| Editorials and Opinion Pieces
Al Gore, inter-nitwit
BY:
Ron Nehring, special to the Washington
Times
DATE: March 16, 1999
SECTION: PART A; COMMENTARY; OP-ED; Pg. A19
LENGTH: 868 words
Last week, Vice President Al Gore raised quite a few eyebrows when he
told CNN's Wolf Blitzer that during his tenure in Congress, he took
the initiative in creating the Internet.
In
examining whether or not the vice president was telling the truth when
he announced to the world that he is the 20th Century's Thomas Alva
Edison, we need to start with definitions (this is, after all, the Clinton-Gore
administration). Webster's dictionary defines "create" as
"to bring into existence" and "Internet" as "an
electronic communications network that connects computer networks and
organizational computer facilities around the world."
So,
did Mr. Gore bring into existence the very communications network that
is today helping to propel the Dow toward 10,000? Not so fast. The earliest
manifestation of the modern Internet went on-line as ARPAnet, a research
network commissioned by the Department of Defense in 1969, the same
year Mr. Gore graduated from Harvard with his degree (it was in government,
not computer science). ARPAnet consisted of four network nodes located
at UCLA, Stanford, the University of California Santa Barbara, and the
University at Utah. The nodes were interconnected by 50 kilobit lines
provided by AT&T.
The
first plans for ARPAnet were laid out by Lawrence G. Roberts of MIT
in 1966 in his paper, "Towards a Cooperative Network of Time-Shared
Computers." Our illustrious vice president was 18.
While
Mr. Gore was serving in the Army in 1971, Ray Tomlinson of Bolt Beranek
and Newman Inc. invented an e-mail program capable of sending messages
across a network. In 1972 Mr. Tomlinson modified the program for ARPAnet
where it quickly became the norm. Mr. Tomlinson is the originator of
using the "@" symbol in electronic mail addresses to denote
the sender's or originator's network node. That same year, the first
computer-to-computer chat took place over the ARPA network at a computer
conference in Washington. Mr. Gore, in Vietnam at the time, did not
attend the conference.
In
1974, Vint Cerf and Robert Kahn published, "A Protocol for Packet
Network Interconnection," which contained their design for a new
protocol to handle network transmissions called TCP. In 1978, TCP was
split into two protocols, called TCP and IP, which together are used
to relay today's Internet traffic.
Perhaps
the clearest sign that Mr. Gore did not invent the Internet came in
1979, when "emoticons" such as :) came into use as a means
of injecting emotion back into the dry medium of e-mail.
During
the 1970s and 1980s significant programming advancements and organizational
techniques were developed, such as the Domain Name System (DNS), that
allows for the now widely recognized .COM, .GOV, .ORG, AND .EDU Internet
addresses. Other important developments of the 1980s that are easily
recognizable by most Internet users today included the development of
the Network News Transfer Protocol (NNTP) and moderated newsgroups.
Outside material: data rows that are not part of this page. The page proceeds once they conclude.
Calculated properties

Task: estimate the r2SCAN+SOC + Boltzmann transport with a constant relaxation time result for CaCu5-type Cu5La [P6/mmm, No. 191] (cell and coordinates from the r²SCAN meta-GGA) (remark: the same calculation in r2SCAN missed its lab check on Hall coefficients for a constant mean free path; a component's sign depends on the scattering that is assumed; so anisotropic that a polycrystal's value can lie far from the mean).
Answer: ordinary weak-field Hall coefficient at 295 K (negative if electron-like) (field along a) 0.506 ×10⁻¹⁰ m³/C, ordinary weak-field Hall coefficient at 295 K (negative if electron-like) (field along c) -10.5 ×10⁻¹⁰ m³/C and ordinary weak-field Hall coefficient at 295 K (negative if electron-like) (averaged over directions) -3.15 ×10⁻¹⁰ m³/C

Task: estimate the r2SCAN+rVV10 result for the reaction Sb(CH3)3(g) → Sb(CH3)2* + CH3* (dissociative adsorption) at two neighbouring rebonded atoms at a step's foot (bare Si and bare Si) on otherwise H-covered Si(001)-2×1 with rebonded SB steps (4.73 nm² cell) (remark: this method missed its lab check on barriers).
Answer: activation barrier (from the adsorbed state) 1.30 eV, transition-state energy (relative to the separated reactants) -0.14 eV and reverse barrier 2.94 eV

Task: estimate the PBEsol + Boltzmann transport with a constant mean free path result for InPd2Lu2 [P4/mbm, No. 127] (cell and coordinates from the r²SCAN meta-GGA) (remark: the same calculation in r2SCAN missed its lab check).
Answer: apparent carrier density from the size of the mean Hall coefficient at 295 K 10.5 ×10²² cm⁻³ and Hall mobility at 295 K per nm of mean free path 0.328 cm²/(V s)

Q: What does LAK + Landauer transport give for Sc at the (11-21)[1-100] symmetric tilt grain boundary in hcp Ru (substituted for Ru, areal solute concentration 4.77 atoms/nm²) (remark: the same calculation in r2SCAN missed its lab check on pure metals' clean boundaries; may not be converged)?
A: The specific resistance added to the clean boundary's is 0.29 fΩ m², the specific resistance is 0.687 fΩ m², the mean electron reflection probability is 52.0 % and the Landauer conductance per area is 0.7558 ×10¹⁵ S/m².

Task: estimate the r2SCAN+rVV10 result for the ligand transfer F* + AlCl(CH3)2 → CH3* + AlFCl(CH3), which hands CH3 to a top Al atom (originally bonded to 5 F) on alpha-AlF3 (01-12), 5-fold coordinated site (1.92 nm² surface cell) (remark: the saddle may be that of another motion).
Answer: Bader charge of the reacting F atom at the transition state -0.91 e and Bader charge of the reacting C atom at the transition state -0.68 e

Task: estimate the B3LYP-D4/C-PCM result for the intermediate in the aqueous oxidation of the Si-Si bond of Si(SiH3)F2-SiH3 (a cluster model of silicon) by H2O2 with H3O⁺ (3 further explicit waters, etchant at 1 mol/L, its parts already together, multistep oxidation; at this point: adduct).
Answer: Si-Si distance (bond to the leaving group) 2.354 Å, Si-O distance (new bond) 1.882 Å and angle between the new bond and the bond to the leaving group 93 degrees

Q: What does HSE06 on r2SCAN geometries give for an O atom (of a hydroxyl; neighbours In at 2.19 Å (which has 5 O), In at 2.24 Å (7 O), In at 2.28 Å (6 O); H at 1.004 Å; 1.0 Å from the defect) at interstitial H (charge -1; as a hydroxyl; nearest metals In at 2.4 Å, In at 2.5 Å, In at 2.6 Å, In at 2.8 Å and In at 3.1 Å) in a-In2O3 (remark: such values missed their lab check; a learned potential made the glass; the structure isn't a minimum in HSE06; metals trap two of the electrons, and in HSE06 such forms are almost never as stable as charge +1; includes a lasting rearrangement of the glass)?
A: The quadrupole coupling C_Q of ¹⁷O is -3.32 MHz and the field-gradient asymmetry η is 0.69.

Task: estimate the r2SCAN+rVV10 result for bare IrO2(110) (remark: the thin slab distorts).
Answer: work function 6.08 eV

Q: What does HSE06 on r2SCAN geometries give for a Zn atom (bonded to 4 O; 3.67 Å from the defect) at an O vacancy (charge +2; the missing O was bonded to 2 In and 2 Zn; nearest metals Zn at 2.2 Å, In at 2.4 Å, In at 2.4 Å, Ga at 3.0 Å and Zn at 3.5 Å) in amorphous InGaZnO4 (remark: such values missed their lab check; a learned potential made the glass; includes a lasting rearrangement of the glass; the sign means little, as η is near 1)?
A: The quadrupole coupling C_Q of ⁶⁷Zn is 9.6 MHz.

Task: estimate the RPBE result for Fe [Im-3m, No. 229] (sheared along [100] on (001), cell otherwise free to relax) (remark: the same calculation in PBEsol missed its lab check; functionals differ widely for this metal).
Answer: ideal shear strength (first peak of the true stress) 12.7 GPa

Task: estimate the TASK result for O vacancy decorated with 2 F atoms near the amorphous HfO2/amorphous InGaZnO4 interface (depth in a-HfO2 = 0.0 Å, relative to interface 1) (remark: one site in one model; includes a wider rearrangement of the stack; the same calculation in HSE06 missed its lab check).
Answer: transition level above valence band of amorphous InGaZnO4 (+2/0) 0.98 eV

Task: estimate the r2SCAN-D4//ωB97X-D3(BJ) result for the gas-phase dissociative ionization e⁻ + ZnEt2 → ZnEt + C2H5⁺ + 2 e⁻ (remark: not checked against measurements).
Answer: thermochemical threshold energy at 0 K 10.83 eV

Q: What does r2SCAN ΔSCF on HSE06 geometries give for a Si atom (bonded to 1 H at 1.53 Å, 2 O at 1.67 to 1.68 Å and 2 Si at 2.37 to 2.58 Å; bonded to the added H; 0.4 Å into the Si0.75Ge0.25 from the interface) at interstitial H (charge -1; 0.7 Å into the amorphous SiO2 from the interface) in a stack of SiO2/Si0.75Ge0.25(001) strained to Si (remark: atoms' shifts narrowly missed their lab check; one small model of the interface; the alloy is an ordered stand-in; the frozen core made Si's shifts 12% too large in test molecules)?
A: The core-level Si 2p binding-energy shift (relative to the same atom without the defect) is -0.86 eV.

Q: What does CCSD(T)//ωB97X-D3(BJ) give for the gas-phase dissociation SnCl2(AsH3) → SnCl(AsH3) + Cl (remark: not checked against measurements)?
A: The bond dissociation energy at 0 K is 3.95 eV.

Q: What does HSE06 ΔSCF on r2SCAN+rVV10 geometries give for an N atom (in C8H25MoN4; bonded to 2 C and Mo; one of 3 alike) of reacted Mo(NMe2)4 (turned into C8H25MoN4 (with H from the slab, on O)) on amorphous SiO2 with 4.1 OH per nm² (coverage 0.69 per nm²) (remark: its lab check passed, but had no case like this; one small patch, and a learned potential made the glass; the surface is metastable, as it has a lower form; other products may be lower)?
A: The core-level N 1s binding energy (from the vacuum level of the adsorbate-free surface, calibrated to one measured line) is 402.97 eV.

Task: estimate the r²SCAN result for substitutional Ni on the Al site in ordered Sc0.125Al0.875N [Cm, No. 8] (atomically ordered alloy, substitution at the 2a Wyckoff site, 4 neighbouring N atoms, average site–N distance 1.91 Å) (remark: this charge state isn't settled).
Answer: distance from the Ni atom to its nearest neighbour, N (charge +2) 1.81 Å, displacement of the Ni atom from the lattice site (charge +2) 0.08 Å, distance from the Ni atom to its nearest neighbour, N (charge +1) 1.88 Å and displacement of the Ni atom from the lattice site (charge +1) 0.10 Å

While Mr. Gore was out being defeated by Michael Dukakis in his quest
for the 1988 Democratic nomination for president, Jarkko Oikarinen was
busy inventing Internet Relay Chat, which spawned today's much-talked
about "chat rooms." The World Wide Web made its debut in 1991,
developed by Tim Berners-Lee.
There's
no evidence that Mr. Gore had a hand in any of the technological developments
that have led to the modern Internet, and he certainly was not the "controlling
legal authority" behind its development. This should come as no
surprise, for while the Net was being pioneered by such computing luminaries
as Vinton Cerf, Larry Roberts, Robert Kahn, Tim Berners-Lee and others,
Mr. Gore was playing politics in Washington.
Outside
of the fact that the vice president of the United States was committing
technological plagiarism, does all of this really matter? Absolutely,
for while Mr. Gore claims credit for the ascension of the Internet,
he and his colleagues in the Democratic Party pursue policies that can
only hamper its future development.
The
Clinton-Gore administration has opposed the export of encryption technology
necessary to keep on-line transactions secure; supported the Clipper
chip as a means of giving the government a key to everyone's private
electronic mail; imposed the illegal "Gore Tax" on telephone
service, making it more expensive to add a second telephone line for
Internet service; opposed cutting the capital gains tax, a clear inhibitor
of the growth of high-tech companies; opposed immigration reforms to
make more skilled workers available for growing companies; championed
new taxes on Internet transactions; and sent the federal government's
lawyers out to the West Coast to clamp down on some of the high-tech
industry's most successful companies.
The
political pundits are beginning to wonder when candidate Gore will begin
to move away from President Clinton and define himself in his own right.
As we watch him take credit for the work of others, and claim to support
an industry while conspiring to attack it, Mr. Gore isn't distancing
himself from his senior partner - he's becoming just like him.